Take a gander at this wholly credulous mini-profile of Buffett by New Yorker financial columnist James Surowiecki. Excerpt:
No longer just America's favorite investor, in recent years he's become a kind of public sage, a role exemplified by his crusade to get the government to raise taxes on the wealthy—a crusade enthusiastically invoked by President Obama both in last January's State of the Union address and in the recent Presidential campaign. Somehow, at a time when public hostility toward the super-rich has never been greater, he's become not only the second-richest man in America but also one of the most revered. […]
Another crucial aspect of Buffett's public appeal is his unnervingly even persona. He's not placid—at eighty-two, he's a garrulous bundle of energy, his conversation punctuated by little bursts of laughter—but he projects an aura of profound cool. During the financial crisis, he was the human equivalent of one of those "Keep Calm and Carry On" signs.
Reading the financial columnist of the nation's leading journalistic magazine (or the financial columnist of the nation's leading newspaper!), you'd think that sagely ol' Warren was just dispensing homespun morality out of the goodness of his heart in an age when such notions are out of fashion. Reason readers know better.
In our March 2012 issue, Peter Schweizer burst the Buffett bubble with a remarkable piece titled "Warren Buffett: Baptist and Bootlegger." In it, we learn that there were quite a few words on that "Keep Calm and Carry On" signs that Surowiecki left out:
[In fall 2008], Wall Street was on fire, and Buffett was running toward the flames. But he was doing so with the expectation that the fire department (that is, the federal government) was right behind him with buckets of bailout money. As he admitted on CNBC at the time, "If I didn't think the government was going to act, I wouldn't be doing anything this week." […]
Buffett needed the TARP bailout more than most. In all, Berkshire Hathaway firms received $95 billion in TARP money. Berkshire held stock in Wells Fargo, Bank of America, American Express, and Goldman Sachs, which received not only TARP money but also Federal Deposit Insurance Corporation (FDIC) backing for their debt, worth a total of $130 billion. All told, TARP-assisted companies constituted a whopping 30 percent of Buffett's publicly disclosed stock portfolio. The folksy outsider with his home-spun investment wisdom, the Houston Chronicle concluded in an April 2009 investigative piece, was "one of the top beneficiaries of the banking bailout."

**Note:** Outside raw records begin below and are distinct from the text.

Formula, Symmetry, Method, Remark, Lowest zone-center optical phonon frequency (negative if imaginary) [cm^-1]
La4SiSbSe2, Imma, SevenNet-0 (machine-learned potential), -, 44.72
intermetallic HfPdNiAl, No. 216, DFT-PBEsol, -, 92.28
intermetallic ScCo5, No. 191, MACE-MPA-0 (machine-learned potential), -, 84.00
Cr3Au5, Cmmm, PET-OMat-S (machine-learned potential), not the ground state, 51.74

Simulation summary

ordered In0.25Ga0.75Sb (space group P-4m2, No. 115) by DFT-PBEsol -> formation energy -0.09 eV per atom
MgSnO3 (space group R3m) by DFT-PBE -> formation energy -1.68 eV per atom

{"compound": "sublimation of crystalline CdCl₂ as intact molecules", "system": "layered structure, space group R-3m, 1 formula unit per primitive cell", "method": "r2SCAN+rVV10//rev-vdW-DF2", "remark": "the same calculation in rev-vdW-DF2 missed its lab check on differences between like compounds", "vibrationless sublimation energy Δ_subE at 0 K [kJ/mol]": 195.3, "enthalpy of sublimation at 298 K [kJ/mol]": 191.8}
{"compound": "solid Mo(C5H4tBu)2(S2)", "system": "P21/c molecular crystal with 4 formula units in the primitive unit cell", "method": "rev-vdW-DF2", "remark": "this method missed its lab check on differences between like compounds; this functional's sublimation energies depend on the pseudopotentials", "vibrationless sublimation energy Δ_subE at 0 K [kJ/mol]": 144.1, "heat of sublimation at 298 K (approximated as static energy − 2RT) [kJ/mol]": 139.2, "static sublimation energy without molecular relaxation [kJ/mol]": 149.7, "single-molecule energy change on optimisation in vacuo from the solid-state geometry [kJ/mol]": -5.5}
{"compound": "solid Cu(C7H10)(C5F7O2) (C7H10 has SMILES C=C(C)C#CCC, C5F7O2 has SMILES O=C(C(F)=C([O-])C(F)(F)F)C(F)(F)F)", "system": "P21/c molecular crystal with 4 formula units in the primitive unit cell", "method": "PBE0-D4//rev-vdW-DF2", "remark": "the same calculation in rev-vdW-DF2 missed its lab check on differences between like compounds", "vibrationless sublimation energy Δ_subE at 0 K [kJ/mol]": 102.7, "enthalpy of sublimation at 298 K [kJ/mol]": 97.7, "D4 contribution to ΔE_sub (static) [kJ/mol]": 109.5}
{"compound": "solid Mo(C5H12N2S)(CO)5 (C5H12N2S has SMILES CN(C)C(=S)N(C)C)", "system": "P21/c molecular crystal with 4 formula units in the primitive unit cell", "method": "r2SCAN-D4//rev-vdW-DF2", "remark": "the same calculation in rev-vdW-DF2 missed its lab check on differences between like compounds", "vibrationless sublimation energy Δ_subE at 0 K [kJ/mol]": 123.3, "enthalpy of sublimation at 298 K [kJ/mol]": 117.9, "D4 contribution to ΔE_sub (static) [kJ/mol]": 65.6}
{"compound": "solid Cu(C7H10)(tfac) (C7H10 has SMILES C=C(C)C#CCC)", "system": "P1̄ molecular crystal with 2 formula units in the primitive unit cell", "method": "r2SCAN+rVV10//rev-vdW-DF2", "remark": "the same calculation in rev-vdW-DF2 missed its lab check on differences between like compounds", "vibrationless sublimation energy Δ_subE at 0 K [kJ/mol]": 131.7, "enthalpy of sublimation at 298 K [kJ/mol]": 127.0}
{"compound": "solid Ga(hmds)2(C7H13N)H (C7H13N has SMILES C1CN2CCC1CC2)", "system": "P1̄ molecular crystal with 2 formula units in the primitive unit cell", "method": "PBE0-D4//rev-vdW-DF2", "remark": "the same calculation in rev-vdW-DF2 missed its lab check on differences between like compounds", "vibrationless sublimation energy Δ_subE at 0 K [kJ/mol]": 127.9, "heat of sublimation at 298 K (approximated as static energy − 2RT) [kJ/mol]": 123.0, "D4 contribution to ΔE_sub (static) [kJ/mol]": 140.6}
{"compound": "solid W(acac)(OMe)3O", "system": "P21/c molecular crystal with 4 formula units in the primitive unit cell", "method": "r2SCAN+rVV10//rev-vdW-DF2", "remark": "the same calculation in rev-vdW-DF2 missed its lab check on differences between like compounds", "vibrationless sublimation energy Δ_subE at 0 K [kJ/mol]": 134.3, "enthalpy of sublimation at 298 K [kJ/mol]": 129.1}
{"compound": "solid Ca(C9H19N4)2 (C9H19N4 has SMILES CC(=CC(C)=NN(C)C)[N-]N(C)C)", "system": "P21/c molecular crystal with 4 formula units in the primitive unit cell", "method": "PBE0-D4//rev-vdW-DF2", "remark": "the same calculation in rev-vdW-DF2 missed its lab check on differences between like compounds", "vibrationless sublimation energy Δ_subE at 0 K [kJ/mol]": 121.4, "heat of sublimation at 298 K (approximated as static energy − 2RT) [kJ/mol]": 116.5, "D4 contribution to ΔE_sub (static) [kJ/mol]": 143.6}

Simulation summary

* PtBa₆S₅(010) slab [C2/m, no. 12], t_film = 6.7 Å: DFT-HSE06 theoretical smallest direct gap 1.685 eV
* orthorhombic silver indium selenide(010) slab, t_film = 12.8 Å: HSEsol theoretical smallest direct gap 1.615 eV; vs lab value: bulk AgInSe2 (chalcopyrite, I-42d): band gap = 1.24 eV (direct)
* Cd₂GeSe₄(101) slab [I-42m, no. 121], t_film = 5.2 Å: r²SCAN+rVV10 theoretical smallest direct gap 2.527 eV
* 3R-CuScO₂(11-20) slab, t_film = 9.6 Å: DFT-HSE06 theoretical smallest direct gap 3.643 eV; vs lab value: bulk CuScO2 (3-layer polytype, R-3m): optical gap = 3.88 eV (powder, UV-vis absorption spectra)
* LiH₂N [C2/c, no. 15], two-dimensional (2D) nanosheet, 1 monolayer: optB88-vdW theoretical smallest direct gap 3.338 eV
* CrLa₂O₆(001) slab [C2/c, no. 15], t_film = 4.0 Å: DFT-r2SCAN theoretical smallest direct gap 2.831 eV; vs lab value: bulk CrLa2O6 (C2/c): band gap = 2.39 eV (powder, diffuse reflectance absorption edge)
* Mg₂BN₂Br, (010)-oriented film, approximately 10 Å thick, with Al on the outermost B sites: HISS theoretical smallest direct gap 3.427 eV
* AlIn₄N₃P₂(11-20) slab [R3m, no. 160], t_film = 3.7 Å: HISS+SOC theoretical smallest direct gap 2.910 eV
* Al₄GaN₂P₃(100) slab [I-4m2, no. 119], t_film = 7.2 Å: mBEEF theoretical smallest direct gap 0.955 eV
* β-rubidium silanide(100) slab, t_film = 13.8 Å: TASK theoretical smallest direct gap 3.327 eV
* HgRb₂GeSe₄, (001)-oriented film, approximately 14 Å thick, indexed in the ordered unit cell, with Te on the outermost Se sites: DFT-r2SCAN (remark: doubtful: the cells may differ in a second way, such as a distortion that only some of them made, so their differences needn't come from the stated change) theoretical smallest direct gap 1.069 eV
* Ge₂Sb₄STe₇ [Pm, no. 6], two-dimensional (2D) nanosheet, 1 monolayer: HSE12s+SOC theoretical smallest direct gap 0.663 eV
* AlB2N2P [I-4m2]: DFT-r2SCAN theoretical smallest direct gap 1.567 eV
* palladium tetrafluoride (PdF₄), (100)-oriented film, approximately 12 Å thick, with Br on the outermost F sites: DFT-PBEsol (remark: doubtful: the gap is so narrow that the bands may be crossed or inverted) theoretical smallest direct gap 0.060 eV
* AuCsClF₂(100) slab [C2/m, no. 12], t_film = 9.4 Å: DFT-HSE06 theoretical smallest direct gap 2.814 eV
* Zn₂Cd₃MgS₆(10-10) slab [P31m, no. 157], t_film = 12.0 Å: DFT-r2SCAN theoretical smallest direct gap 2.579 eV
* ordered PbSe₀.₆Te₀.₄(010) slab [Immm, no. 71], t_film = 9.4 Å: HISS+SOC theoretical smallest direct gap 0.414 eV
* lanthanum titanium trioxide (LaTiO₃) [C2/m, no. 12], (100) surface plane, t_film = 13.1 Å: DFT-HSE06 (remark: doubtful) theoretical smallest direct gap 0.559 eV; vs lab value: bulk LaTiO3 (orthorhombic perovskite, Pnma): band gap = 0.2 eV (Mott gap)
* AgAuK₂O₄ [Amm2, no. 38]: r²SCAN+D3(BJ)-ATM theoretical smallest direct gap 1.594 eV
* Pb5SSe2Te2 [Imm2], (010) surface, 9.3 Å film: DFT-HSE06 theoretical smallest direct gap 1.166 eV
* NbSe₂Cl₂ [P-1, no. 2], two-dimensional (2D) nanosheet, thickness of 2 layers: vdW-DF3-opt1 theoretical smallest direct gap 1.115 eV
* Cu₂AgPSe₄(100) slab [I-42m, no. 121], t_film = 5.7 Å: DFT-HSE06 theoretical smallest direct gap 2.452 eV
* CsRbBr2F2 [I4mm], (100) surface, 8.3 Å film: DFT-r2SCAN theoretical smallest direct gap 1.817 eV
* AlSiP₃(100) slab [Pnma, no. 62], t_film = 11.7 Å: MS0 (remark: doubtful: the cells may differ in a second way, such as a distortion that only some of them made, so their differences needn't come from the stated change) theoretical smallest direct gap 0.853 eV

{"compound": "L12 ScPt3", "space_group": "Pm-3m", "system": "+1.5% uniaxial strain along [001]", "method": "GGA-PBE", "density of electronic states g(E) within roughly 0.2 eV on either side of the Fermi level [states/eV per atom]": 0.678, "mean Fermi speed [10⁵ m/s]": 3.903}
{"compound": "TaAl2", "space_group": "I4/mmm", "method": "DFT-LDA", "volume [Å^3/atom]": 16}
{"compound": "fcc Al", "system": "-0.8% (111) biaxial strain", "method": "SevenNet-l3i5 (machine-learned potential)", "volume [Å^3/atom]": 16, "measured": "unstrained Al (Fm-3m): volume 16.41 Å³/atom (diffraction)"}
{"compound": "hexagonal Zn5Y", "space_group": "P6/mmm", "method": "PET-OMAD-S (machine-learned potential)", "G_Hill [GPa]": 50.08, "Young's modulus (Voigt–Reuss–Hill average) [GPa]": 126.3, "second-order elastic constant C11 [GPa]": 142.2, "second-order elastic constant C12 [GPa]": 56.11, "second-order elastic constant C13 [GPa]": 58.02, "second-order elastic constant C33 [GPa]": 167.4}
{"compound": "hexagonal Zn5Ca", "space_group": "P6/mmm", "method": "r²SCAN", "density of electronic states g(E) within roughly 0.2 eV on either side of the Fermi level [states/eV per atom]": 0.310, "Drude plasma energy ħω_p averaged over directions [eV]": 6.349, "intraband plasma energy for polarisation parallel to the basal plane [eV]": 6.017, "intraband plasma energy for polarisation parallel to the c axis [eV]": 6.965, "(ρλ)_avg over directions [10⁻¹⁶ Ω m²]": 11.82, "(ρλ)_ab [10⁻¹⁶ Ω m²]": 12.34}
{"compound": "B2 GaRu", "space_group": "Pm-3m", "system": "pressurized to 4.5 GPa", "method": "GGA-PBEsol", "density of electronic states g(E) within roughly 0.2 eV on either side of the Fermi level [states/eV per atom]": 0.862, "mean Fermi speed [10⁵ m/s]": 4.926, "Drude plasma energy ħω_p averaged over directions [eV]": 7.643, "(ρλ)_avg over directions [10⁻¹⁶ Ω m²]": 5.646}
{"compound": "cubic Na2S", "system": "-2% (001) biaxial strain", "method": "DFT-LDA", "volume [Å^3/atom]": 21, "measured": "unstrained Na2S (Fm-3m): volume 23.39 Å³/atom (diffraction)"}
{"compound": "tetragonal ZnBeS2", "space_group": "P-4m2", "system": "+1% axial strain in the [100] direction", "method": "r²SCAN", "computed bandgap energy [eV]": 3.5}
{"compound": "cubic TaAlBa2O6", "space_group": "Fm-3m", "method": "GGA-PBEsol", "ΔEf [eV atom⁻¹]": -3.2}
{"compound": "antifluorite Ca2Si", "method": "HSE06@PBE", "computed lowest direct bandgap [eV]": 1.134, "measured": "Ca2Si (Pnma): band gap 0.9 eV (298 K)"}
{"compound": "trigonal Cd2CaSb2", "space_group": "P-3m1", "method": "GGA-PBEsol", "second-order elastic constant C44 [GPa]": 14.94, "Poisson's ratio (Hill)": 0.304, "longitudinal acoustic velocity (polycrystalline average) [km s⁻¹]": 3.443, "transverse sound velocity vt of the polycrystalline aggregate [km s⁻¹]": 1.827, "ΘD (elastic) [K]": 200.3}
{"compound": "cubic MgPt", "space_group": "P2_13", "method": "GGA-PBEsol", "crystallographic density Dx [g/cm3]": 11.47, "average nearest-neighbor distance [Å]": 2.635, "unit cell dimension a [Å]": 5.028, "mean Mg-site bond distance (CN = 7) [Å]": 2.693, "measured": "a = 4.86 Å (B20)"}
{"formula": "Pb2OF2", "sg": "P42/nmc, tetragonal", "xc": "r2SCAN", "formation energy per atom [eV atom⁻¹]": -2.0}
{"formula": "NbScO4", "sg": "Cmcm, orthorhombic", "xc": "r2SCAN", "formation energy per atom [eV atom⁻¹]": -3.3}
{"formula": "Ti3ZrN", "sg": "Cmcm, orthorhombic", "xc": "r2SCAN", "formation energy per atom [eV atom⁻¹]": -0.8}
{"formula": "In4CdSb4S", "sg": "R3m, rhombohedral", "xc": "HSE06+D3", "formation energy per atom [eV atom⁻¹]": -0.2}
{"formula": "NaAlTe2", "sg": "I4/mcm", "xc": "B3LYP", "formation energy per atom [eV atom⁻¹]": -0.9}
{"formula": "ThHf2N4", "sg": "Cmcm", "xc": "r2SCAN+rVV10", "formation energy per atom [eV atom⁻¹]": -2.0}
{"formula": "Pt3Co2", "sg": "I4/mmm, tetragonal", "xc": "r2SCAN", "formation energy per atom [eV atom⁻¹]": -0.1}
{"formula": "Pt4B", "sg": "P4/nmm, tetragonal", "xc": "r2SCAN", "formation energy per atom [eV atom⁻¹]": -0.1}
{"formula": "Cs3GeTe3", "sg": "C2/c, monoclinic", "xc": "r2SCAN", "formation energy per atom [eV atom⁻¹]": -1.0}
{"formula": "SnAu2Y2", "sg": "P42/mnm, tetragonal", "xc": "r2SCAN", "formation energy per atom [eV atom⁻¹]": -0.9}
{"formula": "SnFe5", "sg": "P-3m1, trigonal", "xc": "r2SCAN+rVV10", "formation energy per atom [eV atom⁻¹]": 0.0}
{"formula": "AlCsS2", "sg": "C2/c, monoclinic", "xc": "r2SCAN+rVV10", "formation energy per atom [eV atom⁻¹]": -1.6}
{"formula": "TiV6Mo5", "sg": "P3m1", "xc": "r2SCAN", "formation energy per atom [eV atom⁻¹]": -0.1}
{"formula": "Rb3Au4", "sg": "Cmcm", "xc": "r2SCAN+rVV10", "formation energy per atom [eV atom⁻¹]": -0.3}
{"formula": "K2ZnGe2O6", "sg": "C2221", "xc": "r2SCAN", "formation energy per atom [eV atom⁻¹]": -1.9}
{"formula": "Bi3In5", "sg": "I4/mcm, tetragonal", "xc": "r2SCAN", "formation energy per atom [eV atom⁻¹]": 0.0}
{"formula": "In2SbTe", "sg": "P4/mmm, tetragonal", "xc": "r2SCAN", "formation energy per atom [eV atom⁻¹]": -0.2}
{"formula": "Ag2GeTeS2", "sg": "Imm2, orthorhombic", "xc": "r2SCAN", "formation energy per atom [eV atom⁻¹]": -0.2}
{"formula": "Ba2GeSe", "sg": "Cmcm, orthorhombic", "xc": "r2SCAN", "formation energy per atom [eV atom⁻¹]": -1.5}
{"formula": "SnMg2SiN4", "sg": "I-4, tetragonal", "xc": "r2SCAN", "formation energy per atom [eV atom⁻¹]": -0.9}
{"formula": "CuPt-ordered Ga2AsP", "xc": "r2SCAN+rVV10", "formation energy per atom [eV atom⁻¹]": -0.5}
{"formula": "IrCaSi3", "sg": "I4mm, tetragonal", "xc": "r2SCAN", "formation energy per atom [eV atom⁻¹]": -0.7}
{"formula": "Fe6Ge5", "sg": "C2/m", "xc": "r2SCAN", "formation energy per atom [eV atom⁻¹]": 0.0}
{"formula": "Fe3AlSi2", "sg": "P4/mmm", "xc": "r2SCAN", "formation energy per atom [eV atom⁻¹]": -0.3}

crystal, symmetry, case, experimental value, method, result
HgCuAgGeTe₄, "I-4, tetragonal", temperature: 300, -, HSE, "lattice contribution to the thermal conductivity at 300 K, maximum over all directions (Boltzmann transport, HSE06) 1.39 W/m·K; orientation-averaged phonon thermal conductivity at 300 K excluding phonon-isotope scattering (BTE with the HSE06 hybrid functional) 1.38 W/m·K; relative weight of the four-phonon channel in the scattering of phonons that carry heat, from HSE06-based Boltzmann transport at 300 K 20.9 %; cutoff MFP giving half of the total lattice thermal conductivity at 300 K by the BTE with the HSE06 hybrid functional 121.4 nm; phonon thermal conductivity along a at 300 K from the BTE with HSE06 force constants 1.36 W/m·K; κ_lat along the b axis at 300 K from the phonon Boltzmann equation in HSE06 1.36 W/m·K"
MnBiS₂Cl, "Pnma, orthorhombic", -, -, r²SCAN, volumetric mass density 5.34 g/cm^3; energy relative to competing phases -19 meV/atom; E_coh 3.49 eV/atom
CsSbS2, P21/c, (110) surface, -, r2SCAN+rVV10, surface energy σ 0.24 J/m²
Y₂SeO₆, "P2₁2₁2₁, orthorhombic", -, -, r²SCAN, "κ_lat along the a axis at 300 K from the phonon Boltzmann equation in r2SCAN 4.96 W/m·K; r2SCAN lattice thermal conductivity κ_L in the b direction at 300 K from the phonon Boltzmann equation 5.13 W/m·K; κ_L,c(300 K) from DFT (r2SCAN) + phonon BTE 5.10 W/m·K; cutoff MFP giving half of the total lattice thermal conductivity at 300 K by the BTE with the r2SCAN meta-GGA 52.5 nm; r2SCAN-BTE orientationally averaged lattice thermal conductivity at 300 K in the isotopically pure limit 5.09 W/m·K; τ_4ph⁻¹/τ_tot⁻¹ for heat-carrying modes (r2SCAN-BTE, T = 300 K) 2.8 %"
Cu4HfTe4, I-42m, -, -, HSEsol, heat of formation -0.45 eV/atom
Ti₄MgC₃, "R-3m, rhombohedral", (0001)-oriented surface, -, r²SCAN, surface energy σ 1.45 J/m²
HfSc₂N, "P6₃/mmc, hexagonal", -, -, r²SCAN, V/N 17.4 Å^3/atom
GaN, -, -, "density 6.095 g/cm³, cohesive energy 4.64 eV per atom (wurtzite)", r²SCAN, volumetric mass density 6.11 g/cm^3; energy relative to competing phases -646 meV/atom; E_coh 4.47 eV/atom
HgMg₂, "Pnma, orthorhombic", (0 1 3)-oriented surface, -, r2SCAN+rVV10, surface energy σ 0.83 J/m²
LaSbO₄, "Pbcn, orthorhombic", -, -, Boltzmann equation in r2SCAN, "off-diagonal share of the lattice thermal conductivity at 300 K from r2SCAN Boltzmann transport 10.58 %; max-to-min anisotropy ratio of the phonon thermal conductivity at 300 K from r²SCAN BTE calculations 1.53; worst-direction phonon thermal conductivity k_ph at 300 K (Boltzmann transport, r2SCAN) 2.23 W/m·K; ⟨Γ/ω⟩ (phonon BTE, r2SCAN, 300 K) 1.74 %; average lattice thermal conductivity at 300 K (r2SCAN) 2.81 W/m·K"
PrLiAs, "P4/nmm, tetragonal", -, -, r²SCAN, volumetric mass density 5.72 g/cm^3; energy relative to competing phases 1 meV/atom; N(E_F) 0.37 per eV per atom
Ge2VO6, C2/c, -, -, r2SCAN+U, min. optical phonon freq. 74 cm-1
AuY₄Te₃, "R-3m, rhombohedral", temperature: 300, -, r2SCAN+rVV10, "τ_4ph⁻¹/τ_tot⁻¹ for heat-carrying modes (r2SCAN-BTE, T = 300 K) 11.3 %; cutoff MFP giving half of the total lattice thermal conductivity at 300 K by the BTE with the r2SCAN meta-GGA 25.4 nm; isotope effect P = κ_pure/κ_nat − 1 on the lattice thermal conductivity at 300 K in vdW-corrected r2SCAN 0.52 %"
W₃Sr₅O₁₄, "Cc, monoclinic", -, -, HSE, electronic dielectric constant 3.84; lowest zone-centre optical mode frequency 43 cm-1; maximum zone-center phonon frequency with LO-TO splitting 977 cm-1
ZnCa₄O₅, "I4, tetragonal", -, -, ensemble Monte Carlo (on r2SCAN's valleys corrected by HSE06), transient electron drift velocity averaged over the initial 50 nm at 300 kV/cm 1.05 10⁷ cm/s; electron drift velocity at 300 kV/cm 1.08 10⁷ cm/s
CrAuO₄, "P-1, triclinic", -, -, r2SCAN+U, heat of formation -1.00 eV/atom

Buffett received better terms for his Goldman investment than the government got for its bailout. His dividend was set at 10 percent, while the government's was 5 percent. Had the bailout not gone through, and had Goldman not been given such generous terms under TARP, things would have been very different for Buffett. As it stood, the arrangement with Goldman Sachs earned Berkshire about $500 million a year in dividends. "We love the investment!" he exclaimed to Berkshire investors. The General Electric deal also was profitable. As Reuters business columnist Rolfe Winkler noted on his blog in August 2009: "Were it not for government bailouts, for which Buffett lobbied hard, many of his company's stock holdings would have been wiped out."
By April 2009, Goldman share prices had more than doubled. By July 2009, Buffett had already received a return of $2.5 billion from his investment.
In fact, as I wrote at CNN Opinion this February, the left's (and the media's) favorite billionaire might just be "the single most successful crony capitalist in the country." It's the kind of journalistic context that gets lost in the shiny awesomeness of having a rich guy agree with you for once.